See Inside Historic “Red Castle” Mansion, Now For Sale

18-room Schuster Mansion in Concordia neighborhood is on auction block.

By - Nov 24th, 2022 01:13 pm
Schuster Mansion. Photo from Beth Rose Real Estate and Auctions

Schuster Mansion. Photo from Beth Rose Real Estate and Auctions

One of Milwaukee’s most notable homes is on the market.

The Schuster Mansion, 3209 W. Wells St. contains 19 rooms (eight bedrooms) across its approximately 9,300 square feet of space in the city’s Concordia neighborhood. Dubbed “the Red Castle,” it was built in 1891 for George Schuster.

Most recently, it’s been used as a bed and breakfast. Now, it can be your dream home or turnkey business if you’re the winner of a newly-opened auction. The bidding starts at $500,000 and closes on Dec. 17.

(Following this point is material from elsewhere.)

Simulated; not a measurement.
{"formula": "HfFeIrAl", "space_group": "F-43m", "property": "Bader charges", "method": {"name": "r²SCAN, with Bader's analysis of the density", "program": "our DFT code", "known_error": "In our tests on over 100 crystals, our DFT code's and VASP's mean charges of an element differed by 0.01 e in the median, and by about 0.3 e at most, in perchlorates, where our DFT code's match a calculation with all the electrons."}, "notes": ["A Bader charge is not an oxidation state: in a salt it's usually smaller, and in an alloy it also counts how the atoms share the space.", "Our own script averages the atoms' charges, and gives any maximum of the density on a bond between two like atoms of a non-metal or metalloid to those atoms.", "The values leave out spin–orbit coupling.", "The remaining notes are on the crystal's structure and ground state.", "r²SCAN puts the magnetic metals Cr, Fe and Co too low in energy beside many of their compounds, so one that has been made can seem unstable, most of all where that element is among its competing phases.", "In an intermetallic compound, boride, carbide or silicide of a transition metal, the gap in r²SCAN can be too wide as well as too narrow."], "structure": {"cell": {"a": 6.146}, "sites": [["Hf", "4a", 0, 0, 0], ["Fe", "4c", 0.25, 0.25, 0.25], ["Ir", "4d", 0.75, 0.75, 0.75], ["Al", "4b", 0.5, 0.5, 0.5]], "relaxed_in": "r²SCAN", "starting_structure": "a calculated one from the Open Quantum Materials Database"}, "values": {"mean_charges_e": {"Hf": 1.65, "Fe": -0.63, "Ir": -2.89, "Al": 1.87}, "mean_basin_volumes_Å3": {"Hf": 11.7, "Fe": 14.5, "Ir": 25.7, "Al": 6.1}}, "ground_state": {"method": "r²SCAN", "program": "our DFT code", "energy_above_hull_meV_per_atom": 50, "magnetic_order": "none"}, "run_times": {"this_property": ["Our DFT code, r²SCAN single point with Bader charges (4 atoms, 9×9×9 k-mesh): 7 s on 4 vCPUs (AMD EPYC)."]}}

When we bought the mansion 15 years ago, we were determined to preserve the style and details of this property for future generations and it has been our passion to do so,’ said Laura Sue Mosier in a press release from Beth Rose Real Estate and Auctions. “Now it is time to hand over the keys to this piece of history to a new innkeeper. We are offering our unique bed-and-breakfast as a turnkey business, including the mansion’s furnishings, fixtures, equipment and recipes.”

Laura Sue and husband Richard Mosier report investing approximately $1 million in renovating the three-story, German Renaissance Revival-style home, including replacing all of the windows and spending $200,000 on improvements to the garden.

Schuster, the son of German immigrants, owned and operated a tobacco merchant business in the Historic Third Ward with his brother. He was not, at least according to contemporary newspaper accounts, related to the department store family.

Architects Charles Crane and Carl Barkhausen designed the ‘castle’ as a single-family home and it stayed that way until Schuster’s widow sold it in 1924. From then until 2001 it served as an apartment building, one of many historic west-side mansions to be carved up. In the past two decades, a series of owners did their best to restore the home to its original grandeur.

The current owners purchased the property from Arne and Eunice Vedum, who initiated the bed-and-breakfast conversion.

This is the opportunity of a lifetime for anyone with a dream of owning a bed and breakfast, and in this case, a magnificent mansion too,” said auctioneer Beth Rose.

A 2007 historic designation study called it “Milwaukee’s premier 19th-century‘ castle.’”

You can try it before you buy it. The bed and breakfast is currently offering rooms starting at $100 per night. If you don’t want to spend the night, the inn also offers a regularly scheduled tea service.

A public walk-through is planned for Dec. 5.

The inn offers four suites and three single rooms. An innkeeper’s quarters is located on the top floor.

The house was listed for sale for $2.2 million earlier this year with Tina Ferlindes of Realty Executives – Integrity. The new auction is in partnership with Realty Executives.